From Relation to Non-Relation: an aesthetics of the image

In his first novel, Dream of Fair to Middling Women (1932), which remained unpublished during his lifetime, Samuel Beckett describes an aesthetic theory which emphasises the connections or relations between things rather than the nature of those things themselves. In a later letter to Georges Duthuit (written in 1949 and soon to be published for the first time) Beckett outlines a somewhat different aesthetic understanding, one which emphasises  non-relation or the refusal to fully draw connections or relationships. The aesthetic of non-relation (outlined most famously in ‘Three Dialogues with Georges Duthuit’, 1949) has long puzzled both Beckett critics and those artists and theorists who have been touched by Beckett’s methods or works, yet in Beckett’s later works one can see it practised, in particular, in Beckett’s use of the image as a ‘presentation’ rather than a ‘representation’.

In Gilles Deleuze, Michael Hardt describes how Deleuze develops themes which have a long history in the Western philosophical tradition, but which have only momentarily dominated that tradition.

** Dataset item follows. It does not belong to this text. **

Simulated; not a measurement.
{"formula": "Cs2URu3O12", "space_group": "R-3m", "property": "relaxed structure and formation energy", "method": {"name": "r²SCAN", "program": "dft", "known_error": "On compounds of Pa to Cm in our tests, with or without rVV10, it missed over 50 measured formation enthalpies by 0.07 to 0.08 eV per atom and 147 volumes by 2.2% on average. Its competing phases and elements may have used any of our builds. Put on one zero, their energies agreed within 0.13 meV per atom in nine of ten, but about one magnetic run in fifty ended in another state."}, "notes": ["A learned potential took the relaxation's first steps, and DFT finished it. No distortion of lower symmetry was looked for, except any that an order of spins or orbitals brings, so the crystal may be unstable against one.", "The values with spin–orbit coupling rest on a further run, with no atom moved and the spins started along c. All the others leave it out. With Pa to Cm we haven't tested the coupling's effect on the formation energy against measurement, and it can differ much between functionals and between programs.", "The hull is built from a list of measured and predicted phases of these elements, in the same method. Most of those were relaxed by a learned potential and then loosely by DFT, which in a few left the potential's cell as it was.", "In our tests the cohesive energies of 22 transition metals missed by 0.4 eV per atom on average, and a compound carries its elements' errors in proportion.", "In our tests the cohesive energies of Th to Cm missed by up to 1 eV per atom.", "The states at the Fermi level are averaged over about 0.1 eV.", "A label such as O1 counts that element's sites, in the structure's order.", "The formation energy is relative to bcc Cs, α-U, hcp Ru and O₂ molecules.", "Our list of phases has no other structure of this formula, so none was compared.", "Uranium has no stable isotope, so this crystal is radioactive.", "A non-collinear magnetic order, of which none was calculated, may be lower.", "Without a U, r²SCAN can turn an insulating oxide or halide with moments into a metal.", "The magnetic orders were compared without spin–orbit coupling, which is strong on Ru, and can change which is lowest.", "r²SCAN can give a metal moments that are too large, or that the real one lacks, and can choose the wrong order."], "structure": {"cell": {"a": 7.187, "c": 18.718}, "sites": [["Cs", "6c", 0, 0, 0.3838], ["U", "3a", 0, 0, 0], ["Ru", "9d", 0.5, 0, 0.5], ["O", "18h", 0.1262, 0.8738, 0.1806], ["O", "18h", 0.1351, 0.8649, 0.9355]], "relaxed_in": "r²SCAN", "before_relaxation": {"source": "a calculated one from the Alexandria database", "space_group": "R-3m", "cell": {"a": 7.251, "c": 18.928}, "sites": [["Cs", "6c", 0, 0, 0.3821], ["U", "3a", 0, 0, 0], ["Ru", "9d", 0.5, 0, 0.5], ["O", "18h", 0.1257, 0.8743, 0.1786], ["O", "18h", 0.1356, 0.8644, 0.9368]]}}, "values": {"formation_energy_eV_per_atom": -1.751, "energy_above_hull_meV_per_atom": 0, "cohesive_energy_eV_per_atom": 5.07, "band_gap_eV": 0.0, "states_at_fermi_level_per_eV_per_atom": 0.22, "unenhanced_sommerfeld_coefficient_mJ_per_K2_per_mol_of_atoms": 0.52, "density_g_per_cm3": 5.94, "volume_Å3_per_atom": 15.5, "magnetic_order": "antiferromagnetic", "kind_of_order_is_decided_in_this_method": true, "net_moment_μB_per_formula_unit": 0.0, "formation_energy_with_spin_orbit_eV_per_atom": -1.768, "band_gap_with_spin_orbit_eV": 0.0, "states_at_fermi_level_with_spin_orbit_per_eV_per_atom": 0.22, "dimensions_of_bonding": 3, "is_polar": false, "nearest_neighbours_Å": {"Ru–O": 1.89, "U–O": 2.07, "Cs–O": 3.21}, "neighbours": {"Cs": "15 O at 3.21 to 3.62 Å [3 more O at 4.12 Å]", "U": "6 O at 2.07 Å [UO₆ octahedron]", "Ru": "6 O (4 at 1.89 and 2 at 1.95 Å) [RuO₆ octahedron]", "O1": "2 Ru at 1.89 Å (143° apart) and 2 Cs at 3.21 and 3.55 Å", "O2": "1 Ru at 1.95 Å, 1 U at 2.07 Å and 3 Cs (1 at 3.27 and 2 at 3.62 Å)"}, "shortest_distances_of_other_pairs_Å": {"Ru–Ru": 3.59, "U–Ru": 3.75}, "lowest_mixture_of_other_formulas": [{"formula": "CsRuO4", "space_group": "Pnma", "share_of_atoms": 0.4, "formation_energy_eV_per_atom": -1.235, "structure_is_by_analogy": true}, {"formula": "Cs4U5O17", "space_group": "Pbcn", "share_of_atoms": 0.289, "formation_energy_eV_per_atom": -3.082}, {"formula": "RuO2", "space_group": "P4_2/mnm", "share_of_atoms": 0.233, "formation_energy_eV_per_atom": -1.193, "structure_is_from": "the Materials Project"}, {"formula": "Ru2O5", "space_group": "C2/c", "share_of_atoms": 0.078, "formation_energy_eV_per_atom": -1.031, "structure_is_from": "Alexandria"}], "energy_above_that_mixture_meV_per_atom": -8}, "notes_on_the_results": {"notes": ["Through its 6 O, U shares corners with 6 Ru. Through its 6 O, Ru shares corners with 2 U and 4 Ru (Ru–O–Ru 143°). That count leaves out Cs.", "In its magnetic order, a distortion strains the crystal by up to 0.3% and shifts atoms by up to 0.05 Å, which is averaged out in the structure that is given. Before that averaging, 2/3 of Ru has 6 O (2 at 1.88, 2 at 1.91 and 2 at 1.94 Å) and 1/3 has 6 O (4 at 1.89 and 2 at 1.97 Å)."]}, "run_times": {"relaxation_and_ground_state": ["The learned potential PET-OMat, first guess at the structure, which DFT may not use (18 atoms): 13 s on 4 vCPUs (AMD EPYC).", "r²SCAN single point, 4 runs (18 atoms): from 15 s (50 k-points, spin-polarised) to 19 s (128 k-points, light settings) on 4 vCPUs (Intel Xeon), summing to 69 s.", "r²SCAN single point, 13 runs: from 9 s (18 atoms, 100 k-points, spin-polarised, light settings) to 2.7 min (36 atoms, 192 k-points, spin-polarised) on 16 vCPUs, summing to 8.6 min.", "r²SCAN relaxation, 8 runs: from 57 s (18 atoms, 7×7×7 k-mesh, 4 steps) to 16 min (36 atoms, 72 k-points, spin-polarised, 9 steps) on 16 vCPUs, summing to 42 min.", "r²SCAN single point (18 atoms, 50 k-points, spin-polarised): 2.1 min on 4 vCPUs (Intel Xeon).", "r²SCAN single point with band energies (36 atoms, 192 k-points, bands at 149 k-points, spin-polarised): 8.1 min on 16 vCPUs (Intel Xeon).", "r²SCAN single point with density of states (36 atoms, 32 k-points, 256-point k-mesh for the density of states, spin-polarised): 78 s on 16 vCPUs (Intel Xeon).", "r²SCAN+SOC single point with density of states (36 atoms, 32 k-points, 256-point k-mesh for the density of states): 2.0 min on 16 vCPUs (AMD EPYC).", "Together these used 17 vCPU-hours."]}}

These ideas have, for the most part, been marginalised. One might apply Hardt’s idea to an understanding of the image that has emerged at various times within the western philosophical tradition, and that has been both suggested by and answered by certain kinds of artistic practice within the western aesthetic tradition. At times this idea has emerged with clarity and force, and at times the insights it claims to reveal have been surrounded, taunted, ridiculed. This idea considers that the apprehension of the image (which, as a presentation,  emerges from the real and is impressed upon our senses like a ‘signet ring in wax’) is fundamental both to our understanding of what the world is and how we know that world.

In this paper I argue that Beckett’s aesthetic theories (which concern the visual arts as much as literature as Beckett’s discussions with Duthuit specifically focus on the visual arts) can be applied beyond his own works as a general theory of aesthetic practice; one which considers the importance  of the nature of the image within an aesthetic of non-relation.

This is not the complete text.